Supermassive black hole growth - a small-scale solution to a large-scale problem

In the centre of almost every galaxy sits a dark object, with a mass over a million times that of the Sun. Although massive, these objects have been compressed by their own gravity to extremely high densities, so dense in-fact that light cannot escape their surface; these are the supermassive black holes (SMBHs). How these exotic objects formed is one of the outstanding mysteries facing astronomers and one I find particularly intriguing.

By looking to great distances we are able to glimpse what happened in the first few billion years of the Universe's life. Although very difficult to perform studies at these distances, a few SMBHs can be 'weighed'. Surprisingly this has shown that they were fully-grown when the Universe was only ~1 billion years old. Although scientists thought that growth should take a long time, this discovery demands that they instead grew incredibly quickly by material falling onto the black hole at extreme rates - faster than should be allowed by the balance of radiation and gravity, the so-called Eddington limit. How accretion operates at such rates is unclear but is a pressing issue in astrophysics - an issue I aim to address.

Although we cannot study the SMBHs growing directly, we can observe how material falls onto SMBHs in nearby galaxies and onto much smaller black holes (with orbiting stars in binary systems: BHBs) within our own Galaxy.
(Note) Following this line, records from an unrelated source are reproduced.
Learned estimates of DFT results for materials that may not exist.

[ML-DFT-r2SCAN] Pt5 Y3 (Cmcm, No. 63): electrical resistivity at 300 K = 27.1 micro-ohm cm
[ML-DFT-r2SCAN] Mg14ZrGa (Amm2): electrical resistivity at 300 K = 23.8 micro-ohm cm
[ML-DFT-PBEsol] C3 Mg2 Ti1 (P3̄m1, No. 164): electrical resistivity at 300 K = 21.6 micro-ohm cm
[ML-DFT-PBEsol] m-Ni₄B₃: electrical resistivity at 300 K = 28.5 micro-ohm cm
[ML-DFT-r2SCAN] Er1 Ge1 Y1 Zn6 (P6̄2m, No. 189): electrical resistivity at 300 K = 29.9 micro-ohm cm
[ML-DFT-r2SCAN] In7 Tl4 Y3 (P3̄m1, No. 164): electrical resistivity at 300 K = 46.4 micro-ohm cm
[ML-DFT-r2SCAN] Sc2WMn3Al9Si (Pmmm): electrical resistivity at 300 K = 54 micro-ohm cm
[ML-DFT-r2SCAN] Al8 Ir1 Rh7 (P4/mmm, No. 123): electrical resistivity at 300 K = 6.3 micro-ohm cm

## orthorhombic SrSnS₃ in No. 62, substitutional Mg impurity at the Sn site (MgSn)
ML-hybrid DFT (HSE06) results
remark: further charges may be stable
(0/-1) acceptor level above the valence band: 0.3 eV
Surrogate-model predictions.

When CaS3Sn (Pnma) is calculated with ML-r²SCAN, the highest polar longitudinal frequency is 351 cm-1.
We ran ML-r²SCAN on BaO5SrW (Pnma) and found that its highest polar longitudinal frequency is 841 cm-1.
We ran ML-r2SCAN and r2SCAN+rVV10 on CaPtSiO5 (P21) and found that its highest polar longitudinal frequency is 1045 cm-1.
We ran ML-r2SCAN and r2SCAN+rVV10 on Li3NbSe4 (R3m) and found that its highest polar longitudinal frequency is 428 cm-1.
We ran ML-r2SCAN+rVV10 and r2SCAN on SSe3Si2 (Cm) and found that its highest polar longitudinal frequency is 563 cm-1.
We ran ML-r2SCAN and HSE06 on BiCaF6Na (P3) and found that its highest polar longitudinal frequency is 466 cm-1.
When In2Se4Sn (R-3m) is calculated with ML-r2SCAN and r2SCAN+rVV10, the highest polar longitudinal frequency is 215 cm-1.
We ran ML-r²SCAN on KLa2O6Ta (P21/c) and found that its highest polar longitudinal frequency is 723 cm-1.
We ran ML-r²SCAN on Al2GeS (I-42d) and found that its highest polar longitudinal frequency is 435 cm-1.
When La2O7PdS2 (C2/c) is calculated with ML-r²SCAN, the highest polar longitudinal frequency is 1016 cm-1.
We ran ML-r2SCAN+rVV10 and r2SCAN on MgSe2Sn (Cmc21) and found that its highest polar longitudinal frequency is 325 cm-1.
We ran ML-r2SCAN+rVV10 and r2SCAN on CdN2Sn (Cmc21) and found that its highest polar longitudinal frequency is 687 cm-1.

As a result, we know that material doesn't fall directly onto the black hole but forms an accretion disc, which emits large amounts of radiation. At very high rates, not all of the material falls onto the black hole; instead some fraction is expelled in 'winds' or 'jets'. Winds carry material from the surface of the disc at fairly 'slow' speeds (~10% of the speed of light) whereas jets are much more powerful ejections of matter from close to the black hole at almost the speed of light. It is logical that similar outflows will have accompanied the SMBH growth, with matter taken from the accretion flow and redistributed to the surroundings - a form of 'feedback'.

Understanding the nature of Eddington accretion and the associated outflows is necessary for understanding the growth of SMBHs and the impact feedback must have had on the host galaxy. In practice this requires observing how the accretion flow changes as it reaches the Eddington limit and couples to the outflow, i.e. how they interact. In practice this has proven to be extremely difficult: emission from the accretion flow onto both SMBHs in nearby galaxies and onto Galactic BHBs is obscured by intervening material, preventing a view of the coupling. My proposal approaches this problem in a new way: by looking at BHBs accreting at high rates in nearby galaxies where the amount of intervening material is much lower, allowing the emission from the inflow to be studied. These extragalactic BHBs come in two 'flavours': those which are commonly seen in the Milky Way and show powerful jets, and those which are even brighter and thought to be a more extreme form of Eddington accretion with powerful winds.

I am leading the first major search for new BHBs with powerful jets in two nearby galaxies. By observing with several instruments across a range of wavelengths, including the world's foremost radio telescope, the VLA, and NASA's X-ray satellite, Swift, I will observe how the disc and jets change together, thereby constraining both the nature of the inflow and how the jets are launched. In order to understand the brightest sources with powerful winds, I will combine novel analysis techniques with theory to reveal the nature of both inflow and outflow. By studying accretion onto SMBHs in the local Universe, I will extrapolate my findings to larger black hole masses where the coupling of inflow and outflow cannot be studied. Finally, by using simulations of high redshift SMBH growth I will be able to explore the impact of feedback on the host galaxies, in an epoch otherwise hidden from view.